A Unanimous Supreme Court Rules that Federal Agencies Do Not Have to Go through Rulemaking to Change Regulatory Interpretations
Wednesday, April 1, 2015

In the last 10 years or so, many federal agencies have adopted changes to long-standing interpretations of the regulations the agencies enforce by issuing new or “clarifying” interpretations without going through the process of formal rulemaking. The Supreme Court’s recent decision in Perez v. Mortgage Bankers Association allows them to keep doing so.

One such re-interpretation was by the U.S. Department of Labor’s Wage and Hour Division (“Division”) in 2010. There, the Division took the position that mortgage loan officers do not fall under the administrative exemption from minimum wage and overtime requirements provided for by the Fair Labor Standards Act. The re-interpretation reversed a 2006 Bush Administration opinion, which had concluded that mortgage loan officers did fit the administrative exemption. The 2006 interpretation, in turn, had contradicted 1999 and 2001 opinion letters by the Division.

The Mortgage Bankers Association sued the Division, claiming that the agency had not followed the rulemaking requirements of the federal Administrative Procedures Act (“APA”). The APA provides, among other things, that a federal agency need not follow the APA’s “notice-and comment” procedures in the case of interpretive rules, unless notice is otherwise required by statute. But the U.S. Court of Appeals for the District of Columbia Circuit had held since 1997 that “material changes” to an agency’s earlier interpretations were subject to the APA’s notice-and-comment requirements. The U.S. Court of Appeals for the Fifth Circuit had adopted that same conclusion, while two other Circuits, the First and Ninth, had taken the opposite position, creating a “split” in the circuits on the issue. Because the Court of Appeals for the D.C. Circuit is generally viewed as the expert on administrative law, however, its opinion generally was viewed as the more authoritative.

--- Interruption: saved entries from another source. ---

Relaxed surfaces of HfCuSi (Pnma)

Miller indices refer to the conventional cell with roughly a = 6.4 Å, b = 3.9 Å, c = 7.2 Å. A slab's termination, or an adsorbate's site, needn't be the most stable one. Unless it was free, the lattice is the bulk crystal's, which may come from another functional.

A (211) slab (20 Cu, 20 Hf and 20 Si atoms), relaxed in r2SCAN:
60
Lattice="8.1938 0 0 -3.6761 9.3764 0 0 0 25.9191" pbc="T T F"
Cu 0.013 8.587 7.748
Si 6.138 3.982 7.791
Si 2.062 3.712 8.028
Cu 4.088 5.08 8.221
Hf 1.703 6.473 8.191
Hf -0.537 1.799 8.283
Cu 4.067 7.999 8.291
Si 1.585 0.013 8.387
Hf 4.244 2.186 8.437
Hf -1.73 6.657 8.515
Si 2.095 9.241 8.562
Cu -0.001 4.358 8.986
Cu 1.864 1.936 9.797
Si 4.267 6.461 10.135
Si 0.177 6.239 10.426
Hf -0.179 8.997 10.426
Hf 5.783 4.204 10.55
Cu 5.961 1.214 10.567
Cu 2.242 7.572 10.62
Hf 2.41 4.561 10.684
Si -0.177 2.56 10.841
Hf -3.522 9.194 10.791
Si 3.925 2.282 11.119
Cu -1.872 6.81 11.402
Cu 0.031 4.474 12.179
Si 2.445 8.987 12.48
Si -1.653 8.724 12.742
Hf 1.692 2.092 12.776
Cu 4.128 3.759 12.936
Hf 3.942 6.697 12.873
Cu 4.066 0.634 12.983
Hf 0.576 7.072 13.046
Hf 6.502 2.301 13.143
Si 6.171 5.046 13.177
Si 2.073 4.783 13.44
Cu 4.486 9.295 13.74
Cu -1.804 6.959 14.517
Si 4.268 2.11 14.8
Si 0.177 1.833 15.078
Hf -0.154 4.575 15.128
Hf 2.108 9.208 15.235
Cu 2.276 6.197 15.299
Hf 2.411 0.188 15.369
Cu 2.233 3.179 15.352
Hf 4.696 4.772 15.493
Si 4.341 7.531 15.493
Si 0.251 7.308 15.784
Cu 6.33 2.457 16.122
Cu 0.001 0.035 16.934
Si 2.422 4.529 17.357
Hf -1.947 7.113 17.404
Hf 3.95 2.207 17.482
Si -1.585 4.38 17.532
Hf 0.537 2.594 17.636
Cu 0.45 5.771 17.628
Hf 2.814 7.296 17.728
Cu 0.43 8.69 17.698
Si 6.131 0.681 17.892
Si 2.056 0.411 18.128
Cu 4.505 5.182 18.171

A (101) slab (12 Cu, 12 Hf and 12 Si atoms), relaxed in r2SCAN:
36
Lattice="3.8808 0 0 0 9.6575 0 0 0 27.6773" pbc="T T F"
Si 0.97 0.142 7.456
Hf 2.911 2.123 7.688
Hf 0.97 7.048 7.725
Cu 2.911 5.171 8.011
Si 0.97 3.916 8.35
Cu 2.911 9.128 8.592
Cu 0.97 1.704 9.53
Si 2.911 6.944 9.641
Cu 0.97 5.678 10.183
Hf 2.911 3.67 10.472
Hf 0.97 8.633 10.541
Si 2.911 0.961 10.624
Si 0.97 4.434 12.286
Hf 2.911 6.439 12.313
Hf 0.97 1.704 12.419
Cu 2.911 9.353 12.699
Si 0.97 8.157 13.255
Cu 2.911 3.691 13.397
Cu 0.97 5.966 14.28
Si 2.911 1.5 14.423
Cu 0.97 0.304 14.978
Hf 2.911 7.954 15.258
Hf 0.97 3.219 15.365
Si 2.911 5.223 15.391
Hf 2.911 1.024 17.136
Si 0.97 8.696 17.053
Hf 0.97 5.987 17.205
Cu 2.911 3.98 17.494
Si 0.97 2.713 18.037
Cu 2.911 7.954 18.147
Cu 0.97 0.529 19.085
Si 2.911 5.742 19.327
Cu 0.97 4.486 19.666
Hf 2.911 2.609 19.952
Hf 0.97 7.535 19.989
Si 2.911 9.515 20.221

A (212) slab (24 Cu, 24 Hf and 24 Si atoms), relaxed in r2SCAN:
72
Lattice="9.6575 0 0 4.265 9.1237 0 0 0 27.1914" pbc="T T F"
Si 5.795 0.285 7.489
Hf 7.429 2.359 7.925
Cu 4.542 2.123 8.241
Si 3.32 6.681 8.303
Hf 10.307 6.877 8.322
Cu 12.302 8.922 8.333
Si 9.465 4.236 8.513
Cu 10.044 1.927 8.638
Hf 2.551 4.16 8.877
Cu 8.145 8.511 8.934
Si 2.653 1.408 9.329
Hf 5.278 8.396 9.327
Si 5.754 3.676 9.478
Hf 7.499 5.852 9.744
Cu 4.597 5.636 10.028
Hf 6.005 0.925 10.262
Si 8.687 0.875 10.321
Cu 7.997 3.149 10.428
Cu 10.174 5.205 10.663
Si 9.472 7.469 10.797
Cu 3.938 2.696 10.946
Hf 12.21 7.409 10.895
Hf 10.698 2.568 11.304
Si 2.769 4.691 11.535
Si 5.75 6.964 11.582
Hf 3.186 0.004 11.726
Cu 4.572 8.92 12.085
Hf 5.958 4.247 12.228
Si 8.703 4.196 12.392
Cu 7.939 6.418 12.449
Si 5.219 1.643 12.781
Cu 10.217 8.535 12.758
Hf 7.951 1.583 12.9
Cu 3.955 6.035 13.048
Hf 10.706 5.859 13.379
Si 1.49 1.12 13.597
Si 12.432 8.003 13.594
Hf 3.217 3.265 13.812
Cu 9.967 3.089 14.143
Hf 5.971 7.54 14.291
Cu 3.705 0.588 14.433
Si 8.703 7.481 14.411
Cu 5.984 2.706 14.742
Si 5.22 4.928 14.8
Hf 7.965 4.877 14.963
Cu 9.351 0.204 15.106
Hf 10.736 9.12 15.466
Si 8.172 2.16 15.61
Si 11.154 4.433 15.657
Hf 3.225 6.556 15.888
Cu 9.984 6.427 16.245
Hf 1.712 1.715 16.297
Si 4.45 1.655 16.394
Cu 3.749 3.918 16.529
Cu 5.925 5.975 16.764
Si 5.235 8.248 16.87
Hf 7.918 8.199 16.929
Cu 9.326 3.487 17.164
Hf 6.423 3.272 17.447
Si 8.168 5.447 17.713
Hf 8.645 0.728 17.864
Si 11.269 7.716 17.862
Cu 5.778 0.613 18.257
Hf 11.371 4.963 18.314
Cu 3.879 7.196 18.553
Si 4.457 4.888 18.678
Cu 1.62 0.202 18.858
Hf 3.615 2.247 18.869
Si 10.602 2.442 18.889
Cu 9.381 7.001 18.95
Hf 6.493 6.765 19.267
Si 8.128 8.839 19.702

A (010) slab (12 Cu, 12 Hf and 12 Si atoms), relaxed in r2SCAN:
36
Lattice="6.4179 0 0 0 7.2165 0 0 0 24.702" pbc="T T F"
Si 4.606 4.115 7.395
Si 1.397 6.71 7.395
Cu 2.168 4.263 7.454
Cu 5.377 6.561 7.454
Hf 3.177 1.562 7.625
Hf 6.386 2.046 7.625
Si 4.988 0.7 9.434
Si 1.779 2.908 9.434
Hf 0.043 5 9.357
Hf 3.251 5.825 9.357
Cu 1.087 0.531 9.518
Cu 4.296 3.078 9.518
Hf 3.144 1.376 11.388
Hf 6.353 2.233 11.388
Cu 2.132 4.163 11.361
Si 4.628 4.367 11.393
Si 1.419 6.458 11.393
Cu 5.341 6.662 11.361
Cu 1.077 0.555 13.341
Si 4.998 0.759 13.309
Si 1.79 2.849 13.309
Cu 4.286 3.054 13.341
Hf 0.065 4.984 13.314
Hf 3.274 5.841 13.314
Cu 2.122 4.139 15.184
Cu 5.331 6.686 15.184
Hf 3.166 1.392 15.345
Hf 6.375 2.217 15.345
Si 4.639 4.308 15.267
Si 1.43 6.517 15.267
Hf 0.031 5.17 17.077
Hf 3.24 5.655 17.077
Cu 1.041 0.655 17.247
Cu 4.25 2.953 17.247
Si 5.021 0.507 17.307
Si 1.812 3.102 17.307

A (103) slab (20 Cu, 20 Hf and 20 Si atoms), relaxed in r2SCAN:
60
Lattice="3.8808 0 0 0 20.5616 0 0 0 26.1528" pbc="T T F"
Si 2.911 20.002 7.671
Cu 2.911 14.028 8.033
Si 2.911 16.322 8.303
Hf 2.911 7.619 8.423
Hf 0.97 18.242 8.386
Cu 0.97 5.601 8.508
Si 0.97 12.923 8.68
Hf 0.97 0.916 8.773
Cu 2.911 3.192 8.762
Hf 2.911 11.051 8.837
Cu 0.97 15.382 9.298
Si 0.97 9.234 9.483
Si 2.911 5.333 9.819
Cu 2.911 19.821 10.048
Si 2.911 1.625 10.647
Hf 2.911 13.711 10.649
Hf 0.97 3.583 10.676
Cu 0.97 11.514 10.677
Cu 2.911 9.05 10.917
Hf 2.911 17.011 10.928
Hf 0.97 6.888 10.974
Si 0.97 18.963 11.046
Cu 0.97 0.809 11.695
Si 0.97 15.235 11.839
Si 2.911 11.33 11.99
Cu 2.911 5.228 12.229
Si 2.911 7.613 12.875
Hf 0.97 9.561 12.897
Cu 0.97 17.464 12.945
Hf 2.911 19.719 12.92
Hf 0.97 12.861 13.233
Cu 2.911 15.117 13.207
Hf 2.911 2.458 13.256
Si 0.97 4.407 13.278
Cu 0.97 6.791 13.924
Si 0.97 0.689 14.163
Si 2.911 17.346 14.314
Cu 2.911 11.211 14.458
Si 2.911 13.618 15.106
Cu 0.97 2.969 15.236
Hf 2.911 5.131 15.179
Hf 0.97 15.569 15.225
Cu 2.911 0.505 15.475
Hf 2.911 8.436 15.477
Si 0.97 10.394 15.506
Hf 0.97 18.869 15.504
Cu 0.97 12.76 16.105
Si 0.97 6.686 16.334
Si 2.911 2.785 16.67
Cu 2.911 17.199 16.855
Hf 0.97 0.968 17.316
Cu 0.97 8.827 17.391
Hf 2.911 11.103 17.38
Si 2.911 19.658 17.473
Cu 2.911 6.418 17.645
Hf 0.97 4.4 17.73
Hf 2.911 14.339 17.766
Si 0.97 16.259 17.85
Cu 0.97 18.553 18.12
Si 0.97 12.579 18.481

A (011) slab (16 Cu, 16 Hf and 16 Si atoms), relaxed in r2SCAN:
48
Lattice="6.4179 0 0 0 8.1938 0 0 0 27.6552" pbc="T T F"
Si 1.318 1.837 7.529
Si 1.891 5.934 7.529
Cu 5.365 1.866 7.621
Cu 4.262 5.963 7.621
Hf 3.114 3.585 8.482
Hf 0.095 7.682 8.482
Hf 3.163 0.122 8.777
Hf 0.045 4.218 8.777
Cu 1.068 1.866 9.883
Si 4.95 2.035 9.868
Cu 2.141 5.963 9.883
Si 4.677 6.132 9.868
Si 1.786 3.913 10.924
Si 1.423 8.009 10.924
Cu 4.31 4.082 10.962
Cu 5.317 8.179 10.962
Hf 3.15 1.697 11.932
Hf 0.059 5.794 11.932
Hf 6.352 2.413 12.32
Hf 3.275 6.51 12.32
Cu 1.092 0.025 13.244
Cu 2.117 4.121 13.244
Si 5.007 0.185 13.303
Si 4.62 4.282 13.303
Si 1.798 2.074 14.352
Cu 4.301 2.234 14.411
Si 1.411 6.171 14.352
Cu 5.326 6.331 14.411
Hf 0.066 3.943 15.335
Hf 3.143 8.04 15.335
Hf 6.359 0.561 15.724
Hf 3.268 4.658 15.724
Cu 2.108 2.274 16.693
Si 4.632 2.443 16.732
Cu 1.101 6.37 16.693
Si 4.995 6.54 16.732
Si 1.741 0.224 17.788
Cu 4.277 0.393 17.772
Si 1.468 4.321 17.788
Cu 5.35 4.49 17.772
Hf 6.372 2.137 18.878
Hf 3.254 6.234 18.878
Hf 3.304 2.77 19.173
Hf 6.323 6.867 19.173
Cu 2.156 0.392 20.034
Cu 1.053 4.489 20.034
Si 4.527 0.422 20.126
Si 5.099 4.519 20.126

A (102) slab (16 Cu, 16 Hf and 16 Si atoms), relaxed in r2SCAN:
48
Lattice="3.8808 0 0 0 14.7253 0 0 0 27.4811" pbc="T T F"
Cu 0.97 0.581 7.631
Hf 2.911 2.414 7.835
Cu 2.911 8.651 8.416
Hf 2.911 5.623 8.802
Si 2.911 14.581 8.758
Si 0.97 7.486 8.913
Si 2.911 10.873 9.043
Si 0.97 3.743 9.214
Hf 0.97 12.722 9.362
Cu 0.97 9.809 9.874
Hf 0.97 1.182 10.276
Cu 2.911 3.341 10.555
Cu 0.97 5.821 10.689
Hf 2.911 7.986 10.973
Cu 2.911 14.075 11.147
Hf 2.911 11.188 11.74
Si 2.911 5.438 11.946
Si 0.97 13.136 12.072
Si 2.911 1.6 12.237
Si 0.97 9.294 12.388
Hf 0.97 3.55 12.556
Cu 0.97 0.675 13.171
Hf 0.97 6.744 13.426
Cu 2.911 8.95 13.716
Cu 0.97 11.37 13.765
Hf 2.911 13.576 14.055
Cu 2.911 4.92 14.31
Hf 2.911 2.045 14.925
Si 2.911 11.026 15.093
Si 0.97 3.994 15.244
Si 2.911 7.183 15.409
Si 0.97 0.156 15.535
Hf 0.97 9.132 15.741
Cu 0.97 6.244 16.335
Hf 0.97 12.333 16.508
Cu 2.911 14.499 16.792
Cu 0.97 2.253 16.926
Hf 2.911 4.413 17.205
Cu 2.911 10.511 17.607
Hf 2.911 7.598 18.119
Si 2.911 1.852 18.267
Si 0.97 9.446 18.438
Si 2.911 12.833 18.568
Si 0.97 5.738 18.723
Hf 0.97 14.697 18.679
Cu 0.97 11.668 19.065
Hf 0.97 3.181 19.646
Cu 2.911 5.013 19.85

The Supreme Court in Mortgage Bankers Association saw things differently from the way the D.C. Circuit had. In an unusual 9-0 decision, the Court held that federal agencies are not required to go through formal rule-making to make even significant changes to rules interpreting the regulations they are authorized to enforce. Justice Sotomayor, writing for the majority, rested the Court’s opinion primarily on the section of the APA that “specifically exempts interpretative rules from the notice-and-comment requirements that apply to legislative rules”.

The Supreme Court’s decision most immediately impacts the banking industry and its wage-hour treatment of mortgage loan officers, but the implications of the decision are far-reaching. Dr. David Michels, head of the U.S. Occupational Safety and Health Administration, said in December of 2014, for example, that he was watching theMortgage Bankers Association case closely. He, we are sure, was not the only agency head doing so. 

The practical result of the Supreme Court’s decision, beyond the banking industry, is that federal agencies are far likely now to feel the freedom to issue interpretations that significantly change, even reverse, earlier interpretations … for good reasons or for political reasons. The APA’s notice-and-comment procedures are designed to require agencies to “do” rule-making transparently and to justify the positions they are taking, with opportunity for all affected constituents to have input. The decision in Mortgage Bankers Association allows agencies to take such positions “behind the curtain” and without substantial justification or the input of any constituents. 

That decision, as a policy matter, is not a good development for anyone. Parties in business, no matter who they are, need to be able to know today what the rules will be tomorrow without having to guess which view of a regulation’s meaning will be the prevailing one when that time comes. When parties are unable to do so, they reasonably are less likely to invest and to take risks. The theme of an old Volkswagen commercial you might remember was, “The lines are our friend.” We all need to know where the lines of the law are and, at least generally, where they predictably are going to be down the road (pun intended) if we are going to be able to imagine tomorrow and are going to be willing to take business risks in getting there.

In his January 2015 State of the Union address, President Obama said that during the remainder of his second term, he will do whatever he can within his authority, with or without the cooperation of Congress, to advance his agenda. We reasonably can expect to see agencies in his Executive Branch over the next two years – and especially after the next presidential election – to take full advantage of the Supreme Court’s decision in Mortgage Bankers Association and re-interpret or “clarify” positions they traditionally have taken to align better with positions they would prefer to take.